Personally for me flying in a Twin Otter has always been an enjoyable experience.  I have had the pleasure of flying in a West Coast Air Twin Otter on floats from Vancouver to Victoria Harbor. Taxiing to the docks at the foot of the Empress Hotel is always a treat.  I have droned lazily over the Grand Canyon in a Twin Otter “Vista Liner”.  Its large picture windows and super quiet 4 bladed propellers, helped to make it one of the most memorable flights of my life.  Flights like these make me proud to realize that I played a very small part in building a truly great Canadian aircraft.

 

I never quite understood the company’s wisdom when DeHavilland decided to end production of the Twin Otter.  At the time I remember thinking that the decision was wrong.

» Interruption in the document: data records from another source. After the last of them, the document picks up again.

Orthorhombic Mg4FeIn from first principles

The starting structure is that of MnCu4In (Cmc21), with Mn replaced by Fe, and Cu replaced by Mg.

VASP relaxed the atoms and the lattice in PBE, with PBE PAW potentials (Mg, Fe_pv, In_d), a 520 eV cutoff, Gaussian smearing of 0.1 eV and 5×3×3 k-points along the computed cell's own vectors. The spins are collinear and spin–orbit coupling is left out, so no moment has an orbital part. An atom's moment is the part within a sphere round it, so the atoms' moments needn't add up to the cell's. In a test, such moments on V to Ni lay typically 0.2 to 0.4 μB from measured ordered moments. In a test, a search of spin orders like the one below ended with antiparallel spins for three in four known antiferromagnets, and with parallel ones for seven in eight ferromagnets.

Computing times, on virtual CPUs of a shared Intel Xeon server
Method | k-points | Work | Runs | Total CPU time
PBE (VASP) | 5×3×3 | 1 cell of 24 atoms, relaxed | 10 | 4.2 h
A total includes any relaxation, mostly from another method's geometry, and further runs for band edges, spin states, other properties or references, whose cells and meshes can differ.

A machine-learned potential finds that the relaxed structure, once disturbed, distorts and gains about 10 meV per atom or more. The atoms moved far, or the cell changed much in shape, as it relaxed. So its bonds may not be those of the starting structure. The PBE formation energy is against the pure elements, each relaxed by the same method, and has no fitted corrections. In a test on known compounds, such values lay typically 0.05 eV per atom from measured enthalpies, and over 0.18 in one case of ten.

The crystal is orthorhombic (Cmcm). Its 24-atom cell in POSCAR format:
Mg4FeIn
1.0
5.8572 0 0
0 0 8.6708
0 -9.8144 0
Mg Fe In
16 4 4
Direct
0.5 0.9456 0.332
0.7462 0.7506 0.0834
0.2538 0.7506 0.0834
0.5 0.4456 0.668
0.2538 0.2506 0.9166
0.7462 0.2506 0.9166
0.5 0.5557 0.332
0.5 0.0557 0.668
0 0.9456 0.832
0.2462 0.7506 0.5834
0.7538 0.7506 0.5834
0 0.4456 0.168
0.7538 0.2506 0.4166
0.2462 0.2506 0.4166
0 0.5557 0.832
0 0.0557 0.168
0.5 0.5006 0
0.5 0.0006 0
0 0.5006 0.5
0 0.0006 0.5
0.5 0.7506 0.8329
0.5 0.2506 0.1671
0 0.7506 0.3329
0 0.2506 0.6671

Spin moments in μB, in the same order of atoms:
PBE: 0.00 0.00 0.00 0.00 0.00 0.00 0.00 0.00 0.00 0.00 0.00 0.00 0.00 0.00 0.00 0.00 2.36 −2.36 −2.36 2.36 0.00 0.00 0.00 0.00

Net spin moment of the 24-atom cell: PBE gives 0.00 μB
Formation energy: PBE gives 0.137 eV/atom
Volume: PBE gives 20.77 Å³ per atom

In PBE the state given has antiparallel spins that cancel, and no gap or one of under 0.1 eV. Its spins started with sizes of 3 μB on Fe. The cell was doubled to hold this order. The crystal was first relaxed from a start with parallel spins, and two other patterns of signs were then tried at that geometry. The lower lay 73 meV per atom of Fe below the first state, so it was relaxed in its turn and is the one given. The first had parallel spins, with a net moment of 8.88 μB for this cell. An order that wasn't tried may lie lower. The relaxation kept the symmetry of the atoms and their starting spins. Any distortions of under 0.02 Å were then averaged out. The crystal started in the space group Cmc21 and ended in Cmcm. That change may belong to this one state at 0 K, and need not be seen in a sample.

As the formation energy is positive, the crystal is unstable against its elements in this method.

The design was a proven commodity, worthy of ongoing support and development.  It took a few years but obviously others felt the same way.  Viking Air, sole proprietors of the type certificates for all of DeHavillands “Heritage Collection” aircraft, are taking the bold step to put the DHC-6 back into production.  The new Viking Twin Otters will have PT6A-34 or –35 engines rated at 750 SHP spinning 3 bladed Hartzell props, with optional 4 blade props if required. 

 

The Victoria based company has a solid track record overhauling and refurbishing Beaver and Otter aircraft and seem genuinely committed to keeping the DH Heritage Collection alive and well.  Their up-rated 400 series Twin Otters will no doubt out perform all previous models and are therefore already proven winners. Congratulations to Viking Air, for having the wisdom and foresight to resurrect this icon of Canadian aviation.  I have no doubt that the “Retro Otter” will be a great success, and as a Twin Otter fan from way back, please allow me to suggest a new marketing slogan; “For flight operations from dirt, snow or water, its hard to outclass the Viking Twin Otter.”